The RUN instruction runs one line of a command at the current cache layer and commits the outcome. The main discrepancy between the two forms is with regards to how the command is executed. The first form is called shell form. This actually executes commands in the form of /bin/sh -c <commands>. The other form is exec form. This treats the command with exec directly.

Using the shell form is similar to writing shell scripts, hence concatenating multiple commands by shell operators and line continuation, condition tests, or variable substitutions is completely valid. Bear in mind, however, that commands aren't processed by bash but by sh.

The exec form is parsed as a JSON array, which means that you have to wrap texts with double quotes and escape the reserved characters. Besides, as the command is not processed by any shell, the shell variables in the array will not be evaluated. On the other hand, if the shell doesn't exist in the base image, you can still use the exec form to invoke executables.

CMD:

CMD ["executable", "params", "more params"]
CMD ["param1","param2"]
CMD command param1 param2 ...

The CMD it to set default commands for the built image, but it doesn't run the command at build time. If arguments are supplied upon executing docker run, the CMD configurations here are overridden. The syntax rules of CMD are almost identical to RUN; the previous two forms are the exec form, and the third one is the shell form, which prepends /bin/sh -c to the parameters as well. There's another ENTRYPOINT directive that would interact with CMD;the parameter of ENTRYPOINT would prepend to the three forms of CMD when a container starts. There can be many CMD directives in a Dockerfile, but only the last one will take effect.

ENTRYPOINT:

 ENTRYPOINT ["executable", "param1", "param2"]
 ENTRYPOINT command param1 param2

These two forms are, respectively, the exec form and the shell form, and the syntax rules are the same as RUN. The entry point is the default executable for an image. This means that when a container spins up, it runs the executable configured by ENTRYPOINT. When ENTRYPOINT is combined with the CMD and docker run arguments, writing it in a different form would lead to very different behavior. Here are the rules regarding their combinations:

If the ENTRYPOINT is in shell form, then the CMD and docker run arguments would be ignored. The runtime command would be as follows:

/bin/sh -c entry_cmd entry_params ...

If the ENTRYPOINT is in exec form and the docker run arguments are specified, then the CMD commands are overridden.
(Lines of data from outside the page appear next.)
Within PET-OMAD-S (machine-learned potential), Ge3Sn6C (R3m) (at 1.5 GPa) is found to have a volume of 26 Å^3/atom.
Within M05, ceria (ceric oxide) is found to have a calculated band-gap energy of 4.4 eV. In experiments on CeO2 (Fm-3m), the band gap is 3.2 eV (bulk).
Within hybrid DFT (HSE06), WTa₂CN₂ (Amm2) (remark: doubtful: it includes the strain energy of another functional's geometry) is found to have a formation energy from the elements of -0.9 eV/atom.
ScTiAu4Al2 (P4/mmm) was studied in vdW-DF3-opt2, where its volume equals 17 Å^3/atom.
TaRhBa₂O₆ (Fm3̄m) was studied in PBE0-1/3, where its calculated band-gap energy equals 4.8 eV.
YLi₃P₂ (P3̄m1) was studied in DFT (r2SCAN), where its harmonic average of the effective mass of holes over crystal directions equals 0.338 m_0.
YPt2In (Fm-3m) (on the lattice of ScPt2In) was studied in hybrid DFT (HSE06), where its electronic density of states near the Fermi level (within about 0.2 eV) equals 0.334 states/eV per atom and its average Fermi velocity equals 9.795 10⁵ m/s.
AgLa₂Sr (P4mm) was studied in PBEsol+D3(BJ), where its volume equals 30 Å^3/atom.
BiLi₂Rb (R3̄m) was studied in DFT (r2SCAN), where its effective mass of electrons equals 0.15 m_0.
ScHf2B6 (P6/mmm) was studied in DFT (r2SCAN), where its electronic density of states near the Fermi level (within about 0.2 eV) equals 0.153 states/eV per atom.
Within DFT (r2SCAN), CoMoNb₂ (P4/mmm) (uniaxially strained by +2.4% along [001]) is found to have a volume of 16 Å^3/atom.
SnGe₅P₆ (Cm) was studied in HSE06+D3(BJ), where its volume equals 21 Å^3/atom.
Al₃PtZr₃Si₂ (P6̄2m) was studied in DFT (PBEsol), where its incompressibility equals 140 GPa.
Hg₂MgCl₆ (C2/m) was studied in r²SCAN+D3(BJ), where its average distance d_avg from Hg to the 6 nearest atoms equals 2.679 Å.
Ca3NSb (Pm-3m) (at 4.5 GPa) was studied in HSE06@PBE, where its calculated minimum direct energy gap equals 1.213 eV.
Within DFT (PBEsol), Nb2Se5 (C2/c) is found to have a unit cell dimension a of 15.47 Å, a b lattice parameter of 6.481 Å, a lattice parameter c of 6.579 Å, a mass per unit volume of 6.006 g cm⁻³, a mean distance to the closest neighbouring atom of 2.465 Å and a β (conventional cell) of 103.2 °.
FeCoB₂ (Amm2) was studied in hybrid DFT (HSE06), where its magnetic moment equals 0.8 μ_B/atom.
CaAu2AgZn2 (P-3m1) was studied in PBEsol+D3, where its volume equals 18 Å^3/atom.
Within DFT (PBEsol), Mg7Se3Te4 (R3m) is found to have a volume of 30 Å^3/atom.
Within DFT (PBEsol), KIrTe2 (P-3m1) (remark: doubtful) is found to have a mean electronic dielectric constant ε_∞ of 12.72 and a direction-averaged n(0) of 3.566.
sulfur(VI) oxide (P2₁/c) (+4.5% shear, axes [001] and [010]) was studied in HSE06+D3(BJ), where its calculated minimum direct energy gap equals 7.846 eV, its strain energy equals 0.584 meV atom⁻¹ and its τ equals 0.310 GPa.
Within DFT (PBEsol), ordered Sc₂S₂Te₀.₅Se₀.₅ (Imm2) is found to have a volume of 29 Å^3/atom.
Within PET-OMat-S (machine-learned potential), HfAuCu4 (F-43m) (+2% biaxial strain in the (001) plane) is found to have a volume of 14 Å^3/atom.
SnRbH (Ama2) was studied in DFT (r2SCAN), where its volume equals 31 Å^3/atom.
Within hybrid DFT (HSE06), La₂CaTe₃ (P3̄m1) (+5.4% shear, axes [0001] and [11̄00]) is found to have a lowest zone-centre optic mode frequency (negative when imaginary) of 66.54 1/cm.
Within DFT (r2SCAN), stannite copper manganese tin sulfide (I4̄2m) (remark: without LO-TO splitting) is found to have a top zone-centre optical mode of 342 1/cm.
GaInTe₃ (Cmc2₁) (+4.5% strain along the [100] axis, no transverse cell relaxation) was studied in HSE06+D3(BJ), where its calculated minimum direct energy gap equals 1.064 eV, its strain energy equals 13.82 meV atom⁻¹ and its σ (uniaxial, tension positive) equals 3.044 GPa.
Within hybrid DFT (HSE06), SrRh2GeP (I4mm) is found to have a calculated band-gap energy of 0.0 eV.
Within DFT (r2SCAN), Ru₂TbB₂ (I4/mmm) is found to have a lowest zone-centre optic mode frequency (negative when imaginary) of 92.76 1/cm.
Lu2O2Te (P-3m1) was studied in DFT (r2SCAN) (remark: doubtful), where its static k value equals 15.
CuLaS₂ (R3̄m) was studied in DFT (PBEsol), where its volume equals 29 Å^3/atom. In the lab, CuLaS2 (P21/c) shows a volume of 20.70 Å³/atom (diffraction).
HfScN₂ (P6₃/mmc) was studied in PET-OMat-S (machine-learned potential), where its incompressibility equals 212 GPa.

DFT results

With HSE06+D3, we obtain for a freestanding sheet of monoclinic WMoS2Se2 (space group P2/m, No. 10) (1-layer) (remark: doubtful) an electron affinity of 4.10 eV.
Calculations on a freestanding sheet of monoclinic Zr2TiS4Se2 (space group Cm, No. 8) (N = 2 layers) with HSE06+D3(BJ) (remark: doubtful) yield an electron affinity of 5.20 eV.
With DFT (PBEsol), we obtain for a (1 0 0)-oriented surface of orthorhombic Na4TlI5 (sodium thallium iodide) (space group Immm, No. 71) (film 9.1 angstroms in thickness) an electron affinity of 2.24 eV.
With TM, we obtain for a (11-20)-oriented surface of trigonal CaAg2S2 (calcium silver sulfide) (space group P-3m1, No. 164) (film 4.1 angstroms in thickness) an electron affinity of 3.44 eV.
With r2SCAN meta-GGA, we obtain for the (11-20) surface of Ga4AlN2As3 (space group R3m) (7.3 Å film) an electron affinity of 3.85 eV.
With DFT (PBEsol), we obtain for a (0 1 0)-oriented surface of monoclinic SrSn5Te6 (strontium tin telluride) (space group C2/m, No. 12) (film 20.2 angstroms in thickness) an electron affinity of 4.42 eV.
Calculations on a (11-20)-oriented surface of rhombohedral YInSe3 (yttrium indium selenide) (space group R3c, No. 161) (film 14.1 angstroms in thickness) with r2SCAN meta-GGA yield an electron affinity of 4.79 eV.
Calculations on a (1 0 0)-oriented surface of tetragonal Mg3ZnO4 (magnesium zinc oxide) (space group P4/nmm, No. 129) (film 4.5 angstroms in thickness) with HISS yield an electron affinity of 2.79 eV.
With r2SCAN+rVV10, we obtain for a (0 1 0)-oriented surface of monoclinic Sr2PbSnO6 (strontium lead tin oxide) (space group P2_1/c, No. 14) (film 11.8 angstroms in thickness) an electron affinity of 5.14 eV.
As measured, Cr2O3 (R-3c) has an electron affinity of 3.93 eV. Calculations on the (0 1 0) orthorhombic chromia surface (space group Immm, No. 71) (film 3.9 angstroms in thickness) with r2SCAN meta-GGA (remark: not the ground state) yield an electron affinity of 3.58 eV.
With HISS, we obtain for a sheet of Li2HfCl6 (space group R-3) (1 layer) an electron affinity of 3.26 eV.
With BLYP, we obtain for a (1 1 0)-oriented surface of tetragonal CdSn3Se4 (cadmium tin selenide) (space group P4/mmm, No. 123) (film 11.8 angstroms in thickness) an electron affinity of 3.67 eV.
Calculations on a (1 0 0)-oriented surface of orthorhombic MgCd2S3 (magnesium cadmium sulfide) (space group Cmc2_1, No. 36) (film 6.1 angstroms in thickness) with HSE06 hybrid DFT yield an electron affinity of 3.41 eV.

The runtime command would be as follows:

entry_cmd entry_params run_arguments

If the ENTRYPOINT is in exec form and only CMD is configured, the runtime command would become the following for the three forms:

entry_cmd entry_parms CMD_exec CMD_parms
entry_cmd entry_parms CMD_parms
entry_cmd entry_parms /bin/sh -c CMD_cmd CMD_parms

ENV:

 ENV key value
 ENV key1=value1 key2=value2 ...

The ENV instruction sets environment variables for the consequent instructions and the built image. The first form sets the key to the string after the first space, including special characters, except the line continuation character. The second form allows us to set multiple variables in a line, separated with spaces. If there are spaces in a value, either enclose them with double quotes or escape the space character. Moreover, the key defined with ENV also takes effect on variables in the same document. See the following examples to observe the behavior of ENV:

FROM alpine
# first form
ENV k1 wD # aw
# second form, line continuation character also works

ENV k2=v2 k3=v 3 
    k4="v 4"
# ${k2} would be evaluated, so the key is "k_v2" in this case
ENV k_${k2}=$k3 k5="K=da"
# show the variables
RUN env | grep -Ev '(HOSTNAME|PATH|PWD|HOME|SHLVL)' | sort

The output during the docker build would be as follows:

...
 ---> Running in c5407972c5f5
k1=wD # aw
k2=v2
k3=v 3
k4=v 4
k5="K=da"
k_v2=v 3
...

ARG key[=<default value>]: The ARG instruction can pass our arguments as environment variables into the building container via the --build-arg flag of docker build. For instance, building the following file using docker build --build-arg FLAGS=--static would result in RUN ./build/dev/run --static on the last line:

FROM alpine
ARG TARGET=dev
ARG FLAGS
RUN ./build/$TARGET/run $FLAGS

Unlike ENV, only one argument can be assigned per line. If we are using ARG together with ENV, then the value of ARG, no matter where it is (either by --build-arg or the default value), would be overwritten by the value of ENV. Due to the frequent use of the proxy environment variables, these are all supported as arguments by default, including HTTP_PROXY, http_proxy, HTTPS_PROXY, https_proxy, FTP_PROXY, ftp_proxy, NO_PROXY, and no_proxy. This means we can pass these building arguments without defining them in the Dockerfile beforehand. One thing worth noting is that the value of ARG would remain in both the shell history on the building machine and the Docker history of the image, which means it's wise not to pass sensitive data via ARG:

LABEL key1=value1 key2=value2 ...: The use of LABEL resembles that of ENV, but a label is only stored in the metadata section of an image and is used by other host programs instead of programs in a container. For example, if we attach the maintainer of our image in the form LABEL [email protected], we can filter the annotated image with the -f(--filter) flag in this query: docker images --filter [email protected].
EXPOSE <port> [<port> ...]: This instruction is identical to the --expose flag used with docker run/create, exposing ports in the container created by the resulting image.
USER <name|uid>[:<group|gid>]: The USER instruction switches the user to run the subsequent instructions, including the ones in CMD or ENTRYPOINT. However, it can't work properly if the user doesn't exist in the image. If you want to run instructions using a user that doesn't exist, you have to run adduser before using the USER directive.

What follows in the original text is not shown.